Title: Glass Onion: A Knives Out Mystery

Year: 2022

Director: Rian Johnson

Writer: Rian Johnson

Cast: Daniel Craig (Benoit Blanc), Edward Norton (Miles Bron), Janelle Monáe (Andi Brand), Kathryn Hahn (Claire Debella), Leslie Odom Jr. (Lionel Toussaint),

Runtime: 140 min.

Synopsis: World-famous detective Benoit Blanc heads to Greece to peel back the layers of a mystery surrounding a tech billionaire and his eclectic crew of friends.

Rating: 7/10

Glass Onion: A Knives Out Mystery – A Razor-Sharp Satire Wrapped in a Gilded Puzzle

/10 Posted on June 9, 2025
Rian Johnson’s Glass Onion is that rare sequel that doesn’t just match its predecessor it reinvents it. Where Knives Out was a cozy, autumnal whodunit, Glass Onion is a sun-soaked, neon-lit romp dripping with extravagance and irony. It’s a film that gleefully skewers the ultra-rich while still delivering a mystery so intricately constructed, you’ll want to rewind it the second the credits roll.

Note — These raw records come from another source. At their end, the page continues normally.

Output of a DFT surrogate (not simulated directly).

Q: What does ML-DFT-r2SCAN give for a CoP/GaAs(001) Schottky junction?
A: The interfacial energy σ is 1.45 J/m^2.

Q: What does ML-DFT-r2SCAN give for a TaNi2Ga/InP(001) Schottky junction?
A: The interfacial energy σ is 0.52 J/m^2.

Q: What does ML-DFT-r2SCAN give for a HfRh3/AlGaN2(000-1) Schottky junction?
A: The interfacial energy σ is 1.57 J/m^2.

Q: What does ML-DFT-r2SCAN give for a Hf2Au/InAlP2(110) Schottky junction?
A: The interfacial energy σ is 0.18 J/m^2.

Q: What does ML-DFT-r2SCAN give for an Y3Si5/AlN(10-10) Schottky junction?
A: The interfacial energy σ is 1.46 J/m^2.

Task: estimate the ML-DFT-r2SCAN result for a NbIr3/F-terminated diamond(110) Schottky junction.
Answer: interfacial energy σ -1.91 J/m^2

Task: estimate the ML-DFT-r2SCAN result for a Pt3Si/ZnS(110) Schottky junction.
Answer: interfacial energy σ 1.14 J/m^2

Task: estimate the ML-DFT-r2SCAN result for a PtSn4/ZnO(000-1) Schottky junction.
Answer: interfacial energy σ 0.92 J/m^2

Q: What does ML-DFT-r2SCAN give for an ErGa3/GaN(000-1) Schottky junction?
A: The interfacial energy σ is 0.77 J/m^2.

Task: estimate the ML-DFT-r2SCAN result for WC on AlN(10-10).
Answer: interfacial energy σ 3.90 J/m^2

Q: What does ML-DFT-r2SCAN give for Mo3Si on Ge(001)?
A: The interfacial energy σ is 1.52 J/m^2.

Task: estimate the ML-DFT-r2SCAN result for a NbNi3/InP(001) Schottky junction.
Answer: interfacial energy σ 0.36 J/m^2

Task: estimate the ML-DFT-r2SCAN result for a Ta2Co/GaN(000-1) Schottky junction.
Answer: interfacial energy σ 0.99 J/m^2

Task: estimate the ML-DFT-r2SCAN result for Au3Zn on diamond(111).
Answer: interfacial energy σ 3.78 J/m^2

Q: What does ML-DFT-r2SCAN give for a Tb/GaN(0001) Schottky junction?
A: The interfacial energy σ is -2.89 J/m^2.

Q: What does ML-DFT-r2SCAN give for a ReB2/Ge(111) Schottky junction?
A: The interfacial energy σ is 2.53 J/m^2.

Q: What does ML-DFT-r2SCAN give for a Sb/H-terminated diamond(001) Schottky junction?
A: The interfacial energy σ is 0.66 J/m^2.

Q: What does ML-DFT-r2SCAN give for a RhSi/AlGaSb2(001) Schottky junction?
A: The interfacial energy σ is 0.84 J/m^2.

Task: estimate the ML-DFT-r2SCAN result for a NbRh/diamond(001) Schottky junction.
Answer: interfacial energy σ 3.80 J/m^2

Q: What does ML-DFT-r2SCAN give for a Zr2Si/InGaAs2(110) Schottky junction?
A: The interfacial energy σ is 0.27 J/m^2.

Q: What does ML-DFT-r2SCAN give for a NbH2/CdS(000-1) Schottky junction?
A: The interfacial energy σ is 0.19 J/m^2.

Q: What does ML-DFT-r2SCAN give for Ni4B3 on InAlP2(110)?
A: The interfacial energy σ is 1.13 J/m^2.

Q: What does ML-DFT-r2SCAN give for PtCoO2 on 3C-SiC(001)?
A: The interfacial energy σ is -2.74 J/m^2.

Task: estimate the ML-DFT-r2SCAN result for a LaIr2/H-terminated diamond(111) Schottky junction.
Answer: interfacial energy σ 0.39 J/m^2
The (110) facet of Ga₂MgSiN₄ (space group Pmn2₁) was studied in ML-r2SCAN+rVV10, where its specific surface energy equals 2.02 J m⁻².

Zn8B12O25 (space group Cm) was studied in ML-r2SCAN, where its static relative permittivity equals 7.4.

a Ta₃B₄ contact on SiGe (110) was studied in ML-r2SCAN with HSE06 band edges (remark: this method failed a lab check), where its Φ_Bn equals 0.65 eV.

Sc₅Ga₅Sn intermetallic (space group P6̄m2) was studied in ML-PBEsol + spin-orbit coupling, where its intrinsic resistivity at 300 K equals 63 μΩ·cm.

Crystal  Method  Remark  ΔE_form [eV per atom]
a-Se0.95H0.05 (ρ = 2.303 g/cm³)  ML-r2SCAN+rVV10  a learned potential made the glass  0.18
a-Ta0.54W0.24Nb0.22O2.62  ML-r2SCAN+rVV10  a learned potential made the glass  -2.76
amorphous Ni0.69P0.17Cu0.14 alloy  ML-r²SCAN  a learned potential made the glass  -0.18
amorphous Mg63Sr20Al17 oxide  ML-r2SCAN+rVV10  a learned potential made the glass  -2.99
a-Te0.76Ga0.16Mg0.05Pd0.03  ML-r²SCAN  a learned potential made the glass  -0.15
amorphous silicon aluminum oxynitride (Si0.64Al0.36O0.929N0.594)  ML-r2SCAN+rVV10  a learned potential made the glass  -2.22
a-C-Si (48 at.% Si, balance C, ρ = 2.043 g/cm³)  ML-r2SCAN+rVV10  a learned potential made the glass  0.41
a-Ti0.84Bi0.16O1.92  ML-r2SCAN+rVV10  a learned potential made the glass  -3.04
a-In0.62Nb0.22Ba0.16O1.64  ML-r2SCAN+rVV10  a learned potential made the glass  -2.30
a-Al0.45B0.38Fe0.09C0.08  ML-r²SCAN  a learned potential made the glass  0.00
a-Mg0.4Ti0.37Nb0.23O1.72  ML-r2SCAN+rVV10  a learned potential made the glass  -3.09
amorphous Fe0.57Ti0.33Hf0.1 alloy  ML-r²SCAN  a learned potential made the glass  0.01
amorphous B62Ta32Al6 oxide  ML-r2SCAN+rVV10  a learned potential made the glass  -2.72
amorphous B78Si22 oxynitride with 27% N  ML-r2SCAN+rVV10  a learned potential made the glass  -2.11
a-Si0.4Ge0.36S0.24  ML-r2SCAN+rVV10  a learned potential made the glass  -0.05
amorphous Si63Hf20In17 oxide  ML-r2SCAN+rVV10  a learned potential made the glass  -2.90
amorphous Cu0.92Co0.05Y0.03 alloy  ML-r²SCAN  a learned potential made the glass  0.08
amorphous Zr77Ta23 oxide  ML-r2SCAN+rVV10  a learned potential made the glass  -3.51
a-Se0.71Ge0.19P0.1  ML-r2SCAN+rVV10  a learned potential made the glass  -0.10
a-Ba0.67P0.25Al0.08O1.42  ML-r2SCAN+rVV10  a learned potential made the glass  -3.06
amorphous Fe0.53B0.3W0.17 alloy  ML-r²SCAN  a learned potential made the glass  0.06
a-Hf0.5Si0.26Ta0.24O2.12  ML-r2SCAN+rVV10  a learned potential made the glass  -3.32
amorphous Co69Zr31  ML-r²SCAN  a learned potential made the glass  -0.08
a-In0.71Mg0.14Ge0.1Zn0.05O1.46  ML-r2SCAN+rVV10  a learned potential made the glass  -1.90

Daniel Craig’s Benoit Blanc returns, now more delightfully Southern and theatrically queer, like a cross between Foghorn Leghorn and Oscar Wilde. But the real stars here are the "disruptors" a grotesque, hilarious ensemble of billionaire buffoons played to perfection by Kate Hudson, Dave Bautista, and especially Janelle Monáe, whose dual-role performance is the film’s beating, broken heart. Edward Norton’s tech bro villain is so perfectly insufferable, you’ll want to reach through the screen and throttle him which, of course, is the point.

Visually, Glass Onion is a feast. The titular glass mansion is a character in itself a monument to wealth so absurdly transparent, it becomes opaque. Johnson’s script is a Russian nesting doll of twists, each reveal more audacious than the last. The film’s greatest trick? Making you laugh uproariously while still keeping you guessing.

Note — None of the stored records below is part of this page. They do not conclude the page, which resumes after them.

Compound & Space group & Functional & 550 nm reflectance [%] \\
\hline
In1 La2 Pd1 & Fm$\bar{3}$m & ML-r²SCAN & 54.0 \\
La1 Sn2 & Cmmm & ML-r²SCAN & 53.8 \\
Ba1 Ga2 La2 & P4/mbm & ML-r²SCAN & 56.8 \\
La4Sb2TeS & P2/m & ML-r2SCAN+rVV10 & 31.3 \\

Learned estimates of DFT results for possibly hypothetical materials (not simulated directly)

tetragonal FrRb2HTe in P4/mmm by ML-r2SCAN+rVV10 => hole mass 1.1 m_e
Zr3In on AlGaN2(10-10) by ML-r²SCAN => interface energy -1.0 J/m²
MgS/Si0.9375Sn0.0625 on Hg0.5Cd0.5S(110) by ML-HSE06 with spin–orbit coupling (remark: this method failed a lab check) => hole barrier from the first layer into the second -2.1 eV
(TiO2)0.519(Ta2O5)0.252(Bi2O3)0.23 glass by ML-r2SCAN with HSE06's shift (remark: a learned potential made the glass; this method failed a lab check) => predicted Tauc gap 3.9 eV
orthorhombic ordered In0.5Al0.5N in Pna2_1, H interstitial defect by ML-r2SCAN with HSE06 band edges (remark: further charges may be stable) => transition level above valence band (+1/0) 2.7 eV
amorphous Si54Zr46 oxide by ML-r2SCAN+rVV10 (remark: a learned potential made the glass) => density 3.6 g/cm³
In0.5Al0.5As0.625P0.375/InP interface, (110) orientation, at the in-plane lattice constant of InAs0.9375P0.0625 by ML-HSE06 with spin–orbit coupling (remark: this method failed a lab check) => hole barrier from the first layer into the second 0.1 eV
tetragonal BeSnAs2 in I-42d, Al dopant on a Be site by ML-HSE06 (remark: further charges may be stable) => transition level above valence band (+1/0) 1.3 eV
orthorhombic ZrGe2(001)/hexagonal GaS(0001) contact by ML-r2SCAN+rVV10 with HSE06 band edges (remark: this method failed a lab check) => electron barrier 0.3 eV
tetragonal Ca2PdPt3Sb4 in P-4m2 by ML-r²SCAN => plasma frequency 4.2 eV
amorphous Si70Y13Ta10Zr7 oxide by ML-r2SCAN with HSE06's shift (remark: a learned potential made the glass; this method failed a lab check) => predicted Tauc gap 5.6 eV
monoclinic Cs2Mg3HfSe6 in P2_1/c by ML-r2SCAN+rVV10 => formation energy -1.5 eV/atom
In0.3125Ga0.6875As/In0.125Ga0.875As interface, (001) orientation, at the in-plane lattice constant of Al0.3125Ga0.6875P by ML-HSE06 with spin–orbit coupling (remark: this method failed a lab check) => hole barrier from the first layer into the second 0.1 eV
cubic Ge7Te in Fm-3m by ML-r²SCAN => shear modulus 43 GPa
cubic Sr2NiWO6 in Fm-3m by ML-r2SCAN+U => mean electron effective mass 2.6 m_e
monoclinic C4H12N2O10P2W2(001) slab in P2_1/c, from the bulk band edges by ML-HSE06 => ionization energy 7.6 eV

If there’s a flaw, it’s that Glass Onion occasionally tips into self-indulgence. Some gags run a beat too long, and the third act’s meta-commentary on mystery tropes, while clever, risks overshadowing the emotional stakes. But these are quibbles. At its core, this is a film about the lies we tell to protect ourselves and the knives that come out when those lies unravel.